Exploring Some Stumbling Blocks

It is often said that Christianity is not about emotions. Even if one is willing to admit that emotions should not be altogether ignored (for such advice would seem impossible to human nature), we are warned by pastors and Christian teachers that they are not to become our main concern. We are told: “We must avoid the mistake of concentrating overmuch upon feelings. Above all, avoid the terrible error of making them central.” “When we describe someone as ‘an emotional type,’ we do not intend to give a compliment.” It would seem that our emotions lead us into all sorts of trouble, and in lieu of such trouble it might seem like the best plan of action is to suppress them altogether and seek rather to be guided by our reason, or some other virtuous aspect of our nature. After all, does not the Bible itself teach that being “enslaved by all kinds of passions” is characteristic of the pagan lifestyle at odds with the new creation (Tit 3:3)?

This post series will seek to answer the above questions from a biblical perspective, not merely by looking at what the Bible teaches about human emotion, but rather, our study will begin by looking at the emotions of God himself. Several important conclusions will be reached from a study of the biblical text. Humans are “emotional” because God is emotional. Not only are our emotions valid or legitimate since they are simply a reflection of the nature of God, but they are a necessary component of all true virtue, holiness and righteousness. By the same token, human emotions are the most important among the God-like qualities of humanity. In the end, it seems unavoidable that an intimate and reciprocal experience of heart-felt love between God and humanity is precisely how God is most glorified, and therefore, there is no greater end for which people in the image of God exist than to experience deep emotions—namely, love and joy in God himself.
Emotional Language and Divine Immutability 

That human beings are emotional would seem to need no strained argument. On the other hand, there are at least two immediate stumbling blocks to a proper understanding of the relation of our emotions to God’s emotions: 1) the analogical nature of language about God as conceived by Thomistic Theism and 2) the logic of divine impassibility. We must keep both of these stumbling blocks from obstructing our path to the truth about emotions in the imago Dei.

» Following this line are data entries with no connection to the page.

{"formula": "Cs2P2S6", "sg": "Immm", "case": "at 300 K", "xc": "ML-r²SCAN+rVV10", "frequency at which the normalised accumulated lattice thermal conductivity reaches 50% [cm^-1]": 29.9}
{"formula": "magnesium chloride MgCl2", "sg": "No. 60", "case": "at 300 K", "xc": "ML-r²SCAN", "frequency at which the normalised accumulated lattice thermal conductivity reaches 50% [cm^-1]": 73.0}
{"formula": "potassium gold arsenide K2AuAs", "sg": "No. 63", "case": "at 300 K", "xc": "ML-r²SCAN+rVV10", "frequency at which the normalised accumulated lattice thermal conductivity reaches 50% [cm^-1]": 28.9}
{"formula": "Gd3WO6(GaO3)", "sg": "No. 173", "case": "at 300 K", "xc": "ML-r²SCAN", "frequency at which the normalised accumulated lattice thermal conductivity reaches 50% [cm^-1]": 44.7}
{"formula": "nickel cadmium fluoride NiCdF4", "sg": "No. 65", "case": "at 300 K", "xc": "ML-r²SCAN+U", "frequency at which the normalised accumulated lattice thermal conductivity reaches 50% [cm^-1]": 68.4}
{"formula": "KBiPO4F", "sg": "Cc", "case": "at 300 K", "xc": "ML-r²SCAN", "frequency at which the normalised accumulated lattice thermal conductivity reaches 50% [cm^-1]": 38.3}
{"formula": "Li3TiGa4Si3Ag9O20", "sg": "No. 12", "case": "at 300 K", "xc": "ML-r²SCAN", "frequency at which the normalised accumulated lattice thermal conductivity reaches 50% [cm^-1]": 56.1}
{"formula": "SbAgSeS", "sg": "No. 4", "case": "at 300 K", "xc": "ML-r²SCAN", "frequency at which the normalised accumulated lattice thermal conductivity reaches 50% [cm^-1]": 19.6}
{"formula": "TbPr2O4I", "sg": "No. 123", "case": "at 300 K", "xc": "ML-r²SCAN", "frequency at which the normalised accumulated lattice thermal conductivity reaches 50% [cm^-1]": 77.3}
{"formula": "Ba2SrCa3F12", "sg": "I4/mcm", "case": "at 300 K", "xc": "ML-r²SCAN", "frequency at which the normalised accumulated lattice thermal conductivity reaches 50% [cm^-1]": 46.1}
{"formula": "ordered Mg0.5Hg0.5S", "sg": "No. 33", "case": "at 300 K", "xc": "ML-r²SCAN", "frequency at which the normalised accumulated lattice thermal conductivity reaches 50% [cm^-1]": 27.2}
{"formula": "CsFeGeS4", "sg": "No. 19", "case": "at 300 K", "xc": "ML-r²SCAN+rVV10", "frequency at which the normalised accumulated lattice thermal conductivity reaches 50% [cm^-1]": 37.9}
{"formula": "calcium yttrium osmium oxide Ca2YOsO6", "sg": "No. 14", "case": "at 300 K", "xc": "ML-r²SCAN", "frequency at which the normalised accumulated lattice thermal conductivity reaches 50% [cm^-1]": 65.4}
{"formula": "MnIn2TeS3", "sg": "No. 1", "case": "at 300 K", "xc": "ML-r²SCAN+rVV10", "frequency at which the normalised accumulated lattice thermal conductivity reaches 50% [cm^-1]": 32.7}
{"formula": "copper magnesium oxide CuMgO2", "sg": "No. 12", "case": "at 300 K", "xc": "ML-r²SCAN+U", "frequency at which the normalised accumulated lattice thermal conductivity reaches 50% [cm^-1]": 95}
{"formula": "CaEr2Te4", "sg": "P2/m", "case": "at 300 K", "xc": "ML-r²SCAN", "frequency at which the normalised accumulated lattice thermal conductivity reaches 50% [cm^-1]": 39.3}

Although all language about God is analogical, it became commonplace in classical theism to stress that God does not actually experience emotions any more than he actually has a human body based on the nature of anthropomorphic language. Just as we are not to conclude from passages that speak of God’s eyes, ears, and mouth that God actually has human eyes, ears and a mouth, so we are not to conclude from passages which speak of God’s anger, jealousy and joy that God actually experiences anger, jealousy and joy. This latter analogy is not between human emotion and divine emotion but rather between human emotion and divine action. Such passages are therefore thought only to mean “he acts toward us as a man would when agitated by such passions.” God’s emotions, then, according to Thomistic theism, only have correlation by virtue of his actions. 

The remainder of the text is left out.